I could not help but reflect as to how far we have come in moving toward an inclusive society in my lifetime. At the same site where the Pride Festival was held, sixty years before Reston had been dedicated as an open community where Black citizens could seek and buy housing when they were excluded in most other communities. Some of the same original Black residents still live here, and their children have settled here as well. Racial segregation in housing has largely become a remnant of a dark period of our history.

I attended public schools in Virginia when all public schools in the Commonwealth were racially segregated as required in the state Constitution. There were fewer than a dozen Black children who may have attended the same schools as me and were bused twelve miles to attend elementary schools and as much as more than an hour away to attend high school. After the 1954 Brown v Board of Education Supreme Court decision, Virginia elected officials fought in the courts for more than a decade and forty or more lawsuits before the schools were desegregated.

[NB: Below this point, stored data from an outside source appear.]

tetragonal CuO (cupric oxide) (P42/mmc) was studied in GGA-PBEsol, where its unit-cell edge length a equals 2.898 Å and its c-axis length equals 5.101 Å.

Computed values

In8P3As5 in Pm
functional: GFN1-xTB (tight binding)
remark: without LO-TO splitting
highest Γ-point phonon frequency: 338 cm-1

Au2CuIn in P3m1
functional: PET-MAD-S 1.6 (machine-learned potential)
remark: without LO-TO splitting
highest Γ-point phonon frequency: 209 cm-1

CaTl2Si2 in P4mm
functional: PET-OMat-S (machine-learned potential)
remark: without LO-TO splitting
highest Γ-point phonon frequency: 379 cm-1

ordered In0.5Al0.5N in P3m1
functional: PBEsol
remark: without LO-TO splitting
highest Γ-point phonon frequency: 707 cm-1

HfWO5 in Pmn21
functional: MACE-MPA-0 (machine-learned potential)
remark: without LO-TO splitting
highest Γ-point phonon frequency: 859 cm-1

MgCuZn2 in Fm-3m
functional: PET-OMat-S (machine-learned potential)
remark: without LO-TO splitting
highest Γ-point phonon frequency: 269 cm-1

Sn4Se5S3 in Cm, +4.5% uniaxial strain along [001], other dimensions held
functional: PBE+D3(BJ)
remark: without LO-TO splitting
highest Γ-point phonon frequency: 297 cm-1

Hf3Si3N8 in P-6
functional: PET-OMat-S (machine-learned potential)
remark: without LO-TO splitting
highest Γ-point phonon frequency: 938 cm-1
Simulation summary

monoclinic ZnGaInO4 (space group P2/m, no. 10), Se substitutional on O (Se_O), Ga and Zn ordered in rows, charge 0, on the O site with 1 Ga at 1.94 Å and 3 In at 2.21 to 2.23 Å, atom: Ga with 4 O at 1.90 to 1.93 Å and 1 Se at 2.30 Å, 2.3 Å from the defect
functional: HSE06 ΔSCF on r²SCAN geometries
remark: such values missed their lab check, which had only other elements
Ga 2p core-level shift (CLS) referenced to the ideal bulk crystal: 0.06 eV

glassy Ga2O3, Ga atom (neighbours O at 1.89, 1.92, 1.98, 2.00 and 2.01 Å; nearest metal Ga at 2.93 Å; 3.21 Å from the defect) at interstitial H (charge +1; as a hydroxyl; nearest metals Ga at 2.4 Å, Ga at 2.5 Å, Ga at 2.6 Å, Ga at 2.7 Å and Ga at 3.2 Å)
functional: r²SCAN ΔSCF
remark: not checked against measurements; a learned potential made the glass; without the cell's charged background, about 0.2 eV higher per unit of positive charge
ΔE_B(Ga 2p) with respect to the pristine-film Ga average: 0.16 eV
Calculated properties

Sr<sub>2</sub>LaFeO<sub>6</sub> in Fm-3m
functional: DFT-HSE06
remark: not the ground state; without LO-TO splitting
highest optical phonon frequency at Γ: 753 1/cm

ordered Zn<sub>0.5</sub>Hg<sub>0.5</sub>Sn<sub>0.5</sub>Ge<sub>0.5</sub>P<sub>2</sub> in I-4
functional: DFT-PBEsol
volume: 22.2 Å3/atom

L21 TiCo<sub>2</sub>Ga
functional: r2SCAN+SOC
net magnetization: 0.26 μB/atom
measured: saturation moment per atom 0.1875 μB

La2PtAu in R-3m
functional: OFR2
enthalpy of formation: -0.99 eV per atom

CsRbCaI<sub>4</sub> in I4mm
functional: rSCAN
orientationally averaged effective hole mass (harmonic average): 1.686 m₀

BaAg2 in P6/mmm
functional: mBEEF
near-Fermi-level density of states (DOS, window half-width ≈ 0.2 eV): 0.379 states/eV per atom
Fermi velocity averaged over the Fermi surface: 6.336 10⁵ m/s

ordered CaSe<sub>0.25</sub>Te<sub>0.75</sub> in Cmmm
functional: TASK
calculated VBM–CBM gap: 2.78 eV

D022 VNi<sub>3</sub>, under uniaxial strain of -0.8% in the [001] direction
functional: DFT-PBEsol
frequency of the lowest Γ-point optical mode (negative values denote imaginary frequencies): 216.4 1/cm

Mo<sub>3</sub>Rh<sub>2</sub>Ni in P-6m2
functional: vdW-DF-cx
remark: doubtful: it includes the strain energy of another functional's geometry
enthalpy of formation: -0.03 eV per atom

Ba<sub>3</sub>Sc<sub>2</sub>ZrO<sub>9</sub> in P-3m1, +4.5% biaxial (11-20) strain at constant perpendicular cell length
functional: DFT-HSE06
near-Fermi-level density of states (DOS, window half-width ≈ 0.4 eV): 0.607 states/eV per atom
E<sub>strain</sub>: 52.12 meV/atom
mean in-plane stress σ<sub>∥</sub> (positive = tensile): 11.31 GPa

CuAlSTe in Cc, +2% equibiaxial strain in (001)
functional: DFT-PBEsol
remark: doubtful
mean high-frequency relative permittivity: 8.848
isotropically averaged refractive index n(λ → ∞): 2.975

Cu<sub>2</sub>FeCl<sub>4</sub> in I-42m
functional: MACE-MPA-0 (machine-learned potential)
compression modulus: 17 GPa

ScSnIO6 in P312
functional: HISS
remark: without LO-TO splitting
highest optical phonon frequency at Γ: 747 1/cm

AgCdSn in I4mm
functional: WC
calculated VBM–CBM gap: 0.00 eV

MgMo2O4 in Fd-3m, at 3 GPa
functional: DFT-HSE06
volume: 10.7 Å3/atom

MnZnSe<sub>2</sub> in R-3m
functional: MACE-MPA-0 (machine-learned potential)
remark: not the ground state
Voigt–Reuss–Hill shear modulus: 28.03 GPa
E<sub>Hill</sub>: 74.33 GPa
elastic modulus C<sub>11</sub>: 109.8 GPa
elastic modulus C<sub>12</sub>: 50.33 GPa
elastic modulus C<sub>13</sub>: 50.49 GPa
elastic modulus C<sub>33</sub>: 118.4 GPa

Simulation summary

| Crystal | Method | Remark | log10 k$_{HPL}$ at 100 °C (k in cm³/molecule/s) | log10 k$_{HPL}$ at 200 °C (k in cm³/molecule/s) | log10 k$_{HPL}$ at 300 °C (k in cm³/molecule/s) | log10 k$_{HPL}$ at 400 °C (k in cm³/molecule/s) |
|---|---|---|---|---|---|---|
| ligand redistribution Zn(CH$_3$)$_2$(g) + SiH$_2$Cl$_2$(g) → Zn(CH$_3$)Cl(g) + SiH$_2$ClCH$_3$(g) | transition-state theory with Eckart tunneling on PBE0-D3(BJ)//ωB97X-D3(BJ) | not checked against measurements | -27.1 | -24.4 | -22.6 | -21.3 |
| the gas-phase ligand exchange SiCl4 + Al(N(CH3)2)3 → SiCl3N(CH3)2 + Al(N(CH3)2)2Cl | transition-state theory with Eckart tunneling on r²SCAN-D4//ωB97X-D3(BJ) | not checked against measurements | -17.4 | -17.0 | -16.7 | -16.4 |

Crystal  Space group  Functional  Modulus of rigidity (Hill average) [GPa]  Isotropic Young's modulus in the Voigt–Reuss–Hill (VRH) scheme [GPa]
Mn3NiTe4  C2/m  MACE-MPA-0 (machine-learned potential)  19.63  50.55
{"formula": "tetragonal ZnCdMg2O4", "sg": "No. 121", "case": "Li replacing Zn (Li_Zn)", "xc": "r²SCAN with HSE06 band edges", "remark": "further charges may be stable", "zero-phonon transition energy for electron capture by the q = 0 defect [eV]": 1.86, "E_rel (e⁻ capture at q = 0) [eV]": 0.86, "avg. phonon energy (e⁻ capture at q = 0) [meV]": 52, "lower-bound estimate of the Huang–Rhys parameter S for electron trapping in charge state 0": 16.5, "classical barrier for nonradiative electron capture in the 0 charge state [eV]": 0.30, "E_em (radiative e⁻ capture, initial charge 0) [eV]": 1.01}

Crystal & Case & Functional & Remark & Quadrupole coupling C_Q of ¹⁷O [MHz] & Field-gradient asymmetry η \\
\hline
InGaZnO$_{4}$ quenched into the amorphous state at 3 K ps⁻¹ & O atom (bonded to 4 In; 3.59 Å from the defect) at an O vacancy holding two H (charge +2; as one H on metal and a hydroxyl; the missing O was bonded to 1 In, 1 Ga and 2 Zn; nearest metals Ga at 1.9 Å, Zn at 2.1 Å, Zn at 2.5 Å, In at 2.6 Å and Ga at 3.5 Å) & r2SCAN & such values missed their lab check; a learned potential made the glass; includes a lasting rearrangement of the glass & 1.67 & 0.18 \\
Simulation summary

Task: estimate the HSE result for C₈NbTa₇ in P2/m, No. 10.
Answer: density of states within about 0.4 eV of the Fermi energy 0.265 states/eV per atom

Q: What does HSE give for Ga₃GeIrScSnY₂ in Pm, No. 6?
A: The density of states within about 0.4 eV of the Fermi energy is 0.237 states/eV per atom and the energy relative to the composition-weighted average of Y₂ScIrGa₃Ge₂ and Y₂ScIrGa₃Sn₂ in their Amm2 forms is 9.171 meV atom⁻¹.

Task: estimate the r²SCAN+SOC result for Sn(Ga) in Cu₂GaRuSc₄ in R3̄m, No. 166 (1 in 4).
Answer: density of states within about 0.4 eV of the Fermi energy 0.566 states/eV per atom

Q: What does LDA give for a neutral Zn-on-Cu antisite (4-fold site) in Cu5ZnO8 in F-43m (28-atom cell)?
A: The density of states within about 0.4 eV of the Fermi energy is 0.979 states/eV per atom, the net μ_spin per cell is 0.000 Bohr magnetons and the maximum local spin moment is 0.000 Bohr magnetons.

crystal, symmetry, theory, remark, mixing energy relative to BaAg₂Ga₃ and BaHg₂Ga₃ in the P6/mmm structure [meV/atom]
AgBaGa₃Hg, P6₃/mmc, HSE12s, doubtful, -5.876
AgBa₂Ga₆Hg₃, P6̄m2, HSE12s, doubtful, -5.531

formula; case; method; remark; reactant adsorption energy (negative if bound) [eV]; energy change on forming the product from the separated reactants [eV]
Si(110), with one H on each top Si atom; etch step (*Si)(*SiH)2SiH + HF(g) → (*SiH)2SiHF + *SiH (HF breaking the Si-Si back bond), 1.25 nm² cell; HSE06-D3(BJ)//r²SCAN+rVV10 with a ωB97M-V cluster correction; not checked against measurements; -0.10; -0.64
First-principles data

GeLi₂O₄Zn (Pc) was studied in r2SCAN+rVV10, where its net magnetic moment μ equals 0.00 Bohr magnetons per atom. ordered Hf₀.₈Ti₀.₂N (R3̄m) was studied in r2SCAN+rVV10, where its net magnetic moment μ equals 0.00 Bohr magnetons per atom. ZnMoN2 (P63mc) was studied in r²SCAN, where its net magnetic moment μ equals 0.00 Bohr magnetons per atom. Within r2SCAN+rVV10, Ca₂FN (I4₁/amd) is found to have a net magnetic moment μ of 0.00 Bohr magnetons per atom. Ga₅O₁₂Pr₃ (Ia3̄d) was studied in PBEsol (remark: 4f moments left out), where its net magnetic moment μ equals 0.00 Bohr magnetons per atom. Within r2SCAN+rVV10, FNTi (P4/nmm) is found to have a net magnetic moment μ of 0.00 Bohr magnetons per atom. Within r2SCAN+rVV10, Hg2SO4 (P1) is found to have a net magnetic moment μ of 0.00 Bohr magnetons per atom. CsBiPtO3 (C2/m) was studied in r²SCAN, where its net magnetic moment μ equals 0.00 Bohr magnetons per atom. CuMgSn (P4/nmm) was studied in r²SCAN, where its net magnetic moment μ equals 0.00 Bohr magnetons per atom. As₂O₈SbTl (P3̄) was studied in r²SCAN, where its net magnetic moment μ equals 0.00 Bohr magnetons per atom. HPd (R3̄m) was studied in r²SCAN, where its net magnetic moment μ equals 0.00 Bohr magnetons per atom. Within r²SCAN, Mo₅Re₃ (P4₂/nnm) is found to have a net magnetic moment μ of 0.00 Bohr magnetons per atom. Within r2SCAN+rVV10, ISb₂Te (R3̄m) is found to have a net magnetic moment μ of 0.00 Bohr magnetons per atom. L12 Fe₃Ni (Pm3̄m) was studied in r²SCAN, where its net magnetic moment μ equals 2.29 Bohr magnetons per atom. Within r2SCAN+D4, ZnAs2O3Cl2 (Pnma) is found to have a net magnetic moment μ of 0.00 Bohr magnetons per atom. Within r²SCAN, O₆Sn₂Zr (P4₂/mnm) is found to have a net magnetic moment μ of 0.00 Bohr magnetons per atom. Within r²SCAN, Na₂O₃Pd (C2/m) is found to have a net magnetic moment μ of 0.00 Bohr magnetons per atom. Within r2SCAN+U, Mn₂O₃ (C2/c) is found to have a net magnetic moment μ of 0.00 Bohr magnetons per atom. Within r²SCAN, Ge₂NiV₅ (I4/mcm) is found to have a net magnetic moment μ of 0.00 Bohr magnetons per atom. CaHgK₂ (Pbcm) was studied in r2SCAN+rVV10, where its net magnetic moment μ equals 0.00 Bohr magnetons per atom. Ni₄P (P4̄2₁c) was studied in r²SCAN, where its net magnetic moment μ equals 0.00 Bohr magnetons per atom. O₁₂UY₆ (R3̄) was studied in r²SCAN, where its net magnetic moment μ equals 0.00 Bohr magnetons per atom. Within r²SCAN, BNaO₇P₂ (Pcca) is found to have a net magnetic moment μ of 0.00 Bohr magnetons per atom. Within r²SCAN, Ag₄MoZn₅ (P4/mmm) is found to have a net magnetic moment μ of 0.00 Bohr magnetons per atom. Bi₃LiPd₅ (P6₃/mcm) was studied in r2SCAN+rVV10, where its net magnetic moment μ equals 0.00 Bohr magnetons per atom. Within r2SCAN+rVV10, AgBr₄Cl₂Cs₂Ge (P4/mmm) is found to have a net magnetic moment μ of 0.00 Bohr magnetons per atom. Within rev-vdW-DF2, B₂SSe₃W (Cm) is found to have a net magnetic moment μ of 0.00 Bohr magnetons per atom. Within r²SCAN, NaP₂Ru₂ (I4/mmm) is found to have a net magnetic moment μ of 0.00 Bohr magnetons per atom. GaSSi (R3̄m) was studied in HSE06, where its net magnetic moment μ equals 0.00 Bohr magnetons per atom. YIrAl (Pnma) was studied in r²SCAN, where its net magnetic moment μ equals 0.00 Bohr magnetons per atom. AcAgSb₂ (Imm2) was studied in r²SCAN, where its net magnetic moment μ equals 0.00 Bohr magnetons per atom. Within r²SCAN, NaCu2Si2 (I4/mmm) is found to have a net magnetic moment μ of 0.00 Bohr magnetons per atom.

Years ago as a seasonal employee in the Shenandoah National Park I witnessed a room clerk tell a Black couple that there were no vacancies for an overnight stay when I was aware that there were several rooms available for rent. I was told later that was just the way it was. Only many years later did I learn about the Green Book that Black travelers had to consult to find places that would rent a room to them.

We have come a long way in my lifetime, but there is a continuing need for working toward and maintaining an inclusive community. We have a federal civil rights law and a Virginia human rights law against discrimination along with hate crime laws. There are those who remain with hate in their hearts against people who are different by race, gender, or sexual orientation. Laws can make a difference, but inclusion of all in our communities comes about by the role models we are in the way we live our lives and speak out on behalf of others and the ways our community organizations — and our religious organizations — are inclusive.